Matteo Fortier
The goal of this project was to explore wheter unsupervised learning could group recipes together based on ingredients and produce a recommendation system based on the topics. This is important to investigate from the point of view of meal kit delivery companies who may want to increase customer retention by providing customers recipes they are likely to enjoy. The Recipes1M+ dataset provided by MIT was used for this project. NLP and topic modelling was used to form the recommendation system. A prototype was deployed on streamlit.
Meal kit delivery companies such as Blue Apron, Hello Fresh and plated have all been experiencing poor customer retention. Analysts estimate a churn rate of 70% after 12 months. Source
According to a survey of people who have stopped using meal kits, the biggest reason for churn is value for money. However, 32% of respondents claimed reasons related to the food and recipes themselves, such as 'flavour of the finished recipe', 'ability to choose meals on diet', or 'difficulty level of recipe'. Hence, having a recipe recommender system based on recipes that users have previously liked, could significantly impact the retention rate of customers.
The Recipes1M+ dataset provided by MIT was used for this project. The dataset includes information on recipes including their title, instructions, ingredients and url. Instructions and ingredients were provided in a list of strings format, neither in a standardised format as all recipes were scrapped from various recipe websites. Hence, a significant amount of preprocessing and nlp had to be done on the dataset.
The dataset included 1 million recipes. The large dataset meant cloud computing tools such as google cloud platform had to be used to more easily process the data. Additionally parallel processing tools such as spacy's nlp.pipe and swifter (dask pandas) had to be used to more quickly process data.
Natural Language Processing
- Per-ingredient processing (get a single ingredient token per string in list, i.e red bell peppers -> RedBellPeppers)
- Per-word processing (get multiple tokens per string in list, i.e parmesan cheese -> Parmsan Cheese)
- Spacy Processing to extract nouns and adjectives only from text
- Spacy Processing for lemmatization
- Alt. SnowballStemmer for stemming
- General preprocessing steps such as removing items inside brackets, removing punctuation, etc.
Unsupervised Learning Models
Multiple models were tried. Count vectorizer and TFIDF vectorizer were both tried with TFIDF being the selected vectorizer. TFIDF was preferred as it led to better recommendations for the test set of recipes. This is probably due to TFIDF accounting for the document frequency of certain ingredients.

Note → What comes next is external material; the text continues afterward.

The initial uptake of MoCl5 after the inhibitor acetic acid (100 Pa; a layer with a one-molecule gap in each cell wherever it stays) on Si(100)-(2×1), with one H on each dimer atom versus amorphous SiO2 with 4.1 OH per nm² (precursor at 10 Pa) was studied in transition-state theory on r2SCAN+rVV10 (no better than guessing on published processes) (remark: this method missed its lab check on sticking probabilities; first steps on ideal surfaces, not a film's selectivity; one patch of a glass that a learned potential made; the slab has a lower form; this approach missed its lab check on selectivity), where its log10 of the ratio of the uptake rate on H-terminated Si to that on SiO₂ at 250 °C equals 1.6.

[r2SCAN+rVV10] OH-terminated amorphous InGaZnO4 (6.9 OH nm⁻²), surface O atom (bonded to 3 Ga; 4.1 Å below the adsorbate-free surface's top heavy atom) beside intact adsorbed AlCl3, coverage 0.86 per nm² (remark: one small patch, and a learned potential made the glass; the surface is metastable, as it has a lower form; a bond of the surface opens): shortest bond length O-Ga = 1.86 Å, longest bond length O-Ga = 2.11 Å
[r2SCAN+rVV10] bare (010) β-Ga2O3, surface O atom (bonded to 2 Ga; level with the surface's top heavy atom; one of 8 alike) (remark: the surface is metastable, as it has a lower form): shortest bond length O-Ga = 1.77 Å, longest bond length O-Ga = 1.81 Å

NMF and SVD were both tried as topic modellers, and compared on the test set. It seemed SVD performed better than NMF. This could be due to the fact that SVD may hold more information with regards to negative coefficients compared to NMF. It makes sense within the context of food as certain ingredients may contradict topics.
Model Evaluation and Selection
Models were evaluated against a test set of recipes. The test set includes a range of different recipes in terms of number of ingredients and types of cuisine. Based on intuition and exploring the recommendation outputs, models were evaluated on how well they performed on the test set.
- Python, pandas, NumPy, SciPy, scikit-learn
- Google Cloud Platform
- Swifter (Dask Pandas)
- SpaCy
- SVD, NMF, TFIDF Vectorizer
- Streamlit
- WordCloud
The project used powerpoint for the presentation and the python visualisation libraries for the visuals.
WordCloud was used to generate a word cloud
Streamlit was used to deploy a prototype application for the recommender.